*Work to be completed*
According to the interview about swing bands and school music education, what costume did Stephanie Chase's father wear while conducting the band for Super Circus?

One of Arty’s friends from his swing band days was a top-notch sax man named Harry Terrill. Harry was the lead reedman in the Mitchell Ayres Orchestra. They were the band for the Perry Como Show, which was telecast live every week from a theater in Manhattan. A turning point in my life came when Harry invited Arty to take me to see the show. We stood in the wings just off stage. During the commercial breaks, the band performed to entertain the audience in the theater. When I heard that band, and saw a tenor sax man named Boomie Richman stand up and play improvised solos, it was a revelatory moment. Instantly my boyhood fantasies of playing for the Brooklyn Dodgers evaporated. From that point on, a jazz saxophone player is what I wanted to be.


STEPHANIE CHASE:  Coincidentally, my father also began his career playing in a swing band! He played piano in a small ensemble and they needed someone to make music arrangements for the players. When I was just a toddler, my father wrote the music for a children’s television show called Super Circus and conducted the band while wearing a ringmaster’s costume. Later, he worked for a nationally syndicated radio show, Don McNeill’s Breakfast Club, and then for ABC television, all of which had bands or orchestras. It’s too bad those days are over.

What were your music education experiences as a New York City public school student?

JOSEPH SHERMAN: I attended P.S. 148 in Jackson Heights, Queens. They had one music teacher, Miss Duffy, who played piano and gave group singing lessons to every class from kindergarten through sixth grade, so we didn’t see that much of her. When I was in sixth grade, Harry Horowitz, the instrumental music teacher of the local junior high school, visited every sixth grade class in the feeder elementary schools and gave every student a quick musical aptitude test – matching pitches, clapping rhythms. He invited selected students to be in his beginner string class or beginner band class when they entered junior high as seventh graders. This was the way instrumental music programs were run in the NYC public schools in 1957. Selected students would be in a heterogeneous instrumental music class every day in grades seven, eight and nine. All the string instruments were taught together to a class of about 35 kids. Like the strings, all the wind instruments, both brass and woodwinds, were lumped together in large classes.

*Excerpted records*
| 1.4 | 0.004 | 0.480 | 0.002 | 0.017 | 0.135 | 0.029 | 87.8 | 0.641 |
| 1.6 | 0.004 | 0.425 | 0.003 | 0.020 | 0.129 | 0.026 | 90.1 | 0.711 |
| 1.8 | 0.004 | 0.362 | 0.005 | 0.024 | 0.133 | 0.022 | 89.2 | 0.763 |
| 2.0 | 0.003 | 0.309 | 0.006 | 0.026 | 0.136 | 0.017 | 87.8 | 0.796 |
| 2.2 | 0.003 | 0.267 | 0.006 | 0.030 | 0.140 | 0.015 | 87.3 | 0.817 |
| 2.4 | 0.002 | 0.251 | 0.004 | 0.033 | 0.127 | 0.015 | 91.8 | 0.889 |
| 2.6 | 0.002 | 0.282 | 0.006 | 0.044 | 0.149 | 0.017 | 108 | 1.11 |
| 2.8 | 0.003 | 0.344 | 0.014 | 0.060 | 0.225 | 0.019 | 132 | 1.43 |
| 3.0 | 0.003 | 0.358 | 0.018 | 0.064 | 0.260 | 0.019 | 147 | 1.63 |
| 3.2 | 0.004 | 0.377 | 0.016 | 0.063 | 0.243 | 0.021 | 145 | 1.64 |
| 3.4 | 0.003 | 0.332 | 0.014 | 0.055 | 0.172 | 0.019 | 137 | 1.56 |
| 3.6 | 0.003 | 0.337 | 0.016 | 0.054 | 0.196 | 0.018 | 140 | 1.56 |
| 3.8 | 0.004 | 0.329 | 0.017 | 0.046 | 0.296 | 0.018 | 158 | 1.63 |
| 4.0 | 0.004 | 0.286 | 0.018 | 0.036 | 0.404 | 0.017 | 181 | 1.73 |
| 4.2 | 0.005 | 0.322 | 0.020 | 0.039 | 0.504 | 0.017 | 201 | 1.85 |
| 4.4 | 0.005 | 0.353 | 0.024 | 0.041 | 0.509 | 0.017 | 201 | 1.85 |
| 4.6 | 0.004 | 0.290 | 0.019 | 0.028 | 0.403 | 0.012 | 181 | 1.66 |
| 4.8 | 0.003 | 0.273 | 0.016 | 0.019 | 0.348 | 0.008 | 161 | 1.49 |
| 5.0 | 0.003 | 0.316 | 0.019 | 0.022 | 0.341 | 0.008 | 154 | 1.49 |
| 5.2 | 0.004 | 0.337 | 0.023 | 0.027 | 0.310 | 0.008 | 152 | 1.57 |
| 5.4 | 0.003 | 0.324 | 0.020 | 0.032 | 0.277 | 0.007 | 152 | 1.64 |
| 5.6 | 0.003 | 0.368 | 0.021 | 0.040 | 0.311 | 0.006 | 156 | 1.77 |
| 5.8 | 0.003 | 0.350 | 0.029 | 0.036 | 0.294 | 0.005 | 155 | 1.97 |
| 6.0 | 0.003 | 0.321 | 0.040 | 0.034 | 0.236 | 0.004 | 147 | 2.15 |
| 6.2 | 0.003 | 0.288 | 0.045 | 0.032 | 0.201 | 0.004 | 133 | 2.14 |
| 6.4 | 0.003 | 0.223 | 0.035 | 0.023 | 0.178 | 0.003 | 118 | 1.89 |
| 6.6 | 0.002 | 0.195 | 0.027 | 0.022 | 0.192 | 0.002 | 106 | 1.57 |
| 6.8 | 0.001 | 0.163 | 0.020 | 0.020 | 0.186 | 0.002 | 94 | 1.31 |
| 7.0 | 0.001 | 0.132 | 0.020 | 0.015 | 0.157 | 0.001 | 80.5 | 1.11 |
| 7.2 | 0.001 | 0.107 | 0.017 | 0.011 | 0.131 | 0.001 | 63.9 | 0.909 |
| 7.4 | 0.001 | 0.062 | 0.011 | 0.006 | 0.078 | 0.001 | 45.4 | 0.679 |
| 7.6 | 0.001 | 0.041 | 0.010 | 0.003 | 0.051 | 0.000 | 29.1 | 0.473 |
| 7.8 | 0.001 | 0.021 | 0.006 | 0.001 | 0.025 | 0.000 | 16.4 | 0.294 |
| 8.0 | 0.000 | 0.006 | 0.002 | 0.000 | 0.006 | 0.000 | 7.35 | 0.144 |
| 8.2 | 0.000 | 0.001 | 0.000 | 0.000 | 0.001 | 0.000 | 2.38 | 0.0507 |
| 17.8 | 0.001 | 0.000 | 0.000 | 0.000 | 0.000 | 0.000 | 40.2 | 0.768 |
| 18.0 | 0.032 | 0.000 | 0.000 | 0.003 | 0.002 | 0.001 | 191 | 3.66 |
| 18.2 | 0.345 | 0.000 | 0.000 | 0.027 | 0.028 | 0.012 | 541 | 10.3 |
| 18.4 | 1.038 | 0.001 | 0.001 | 0.078 | 0.095 | 0.032 | 935 | 17.9 |
| 18.6 | 1.106 | 0.002 | 0.006 | 0.082 | 0.108 | 0.029 | 1040 | 20.1 |
| 18.8 | 0.655 | 0.001 | 0.015 | 0.048 | 0.061 | 0.014 | 839 | 16.3 |
| 19.0 | 0.423 | 0.001 | 0.022 | 0.031 | 0.029 | 0.008 | 586 | 11.7 |
| 19.2 | 0.326 | 0.001 | 0.027 | 0.023 | 0.017 | 0.006 | 428 | 8.79 |
| 19.4 | 0.270 | 0.001 | 0.029 | 0.016 | 0.012 | 0.004 | 339 | 7.15 |
| 19.6 | 0.226 | 0.001 | 0.029 | 0.012 | 0.008 | 0.003 | 270 | 5.81 |
| 19.8 | 0.152 | 0.001 | 0.023 | 0.007 | 0.004 | 0.002 | 205 | 4.48 |
| 20.0 | 0.116 | 0.001 | 0.020 | 0.004 | 0.002 | 0.001 | 149 | 3.31 |
| 20.2 | 0.080 | 0.000 | 0.015 | 0.002 | 0.001 | 0.001 | 103 | 2.33 |
| 20.4 | 0.047 | 0.000 | 0.010 | 0.001 | 0.000 | 0.000 | 62.6 | 1.43 |
| 20.6 | 0.017 | 0.000 | 0.004 | 0.000 | 0.000 | 0.000 | 30.3 | 0.7 |
| 20.8 | 0.002 | 0.000 | 0.001 | 0.000 | 0.000 | 0.000 | 10.5 | 0.243 |

The peaks at 1.5 keV are below. A peak's place in LAK is the energy that has the same share of the electrons above it.

| Phase | Binding energy (eV) | In LAK (eV) | Height (b/eV per atom) | Made of |
| --- | --- | --- | --- | --- |
| MnO2 | 4.3 ± 0.1 | 4.4 | 204 | Mn d 66%, O p 13%, Mn p 11% |
| MnO2 | 18.6 ± 0.5 | 19.1 | 1040 | O s 93% |

The valence photoemission of MnAg2B12O21 (S1) in r²SCAN+U without spin–orbit coupling, by orbital at two photon energies, and beside its competing phases. Each crystal's energies are counted from its own valence top, or Fermi level if it has no gap, and lines are drawn 0.6 eV wide. The first two panels are scaled to the upper band, so a deeper peak may run off them.


Each is the whole time from the start to the converged result. Like runs can differ several times over from one machine to another.

```
```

*Response below*
A ringmaster's costume.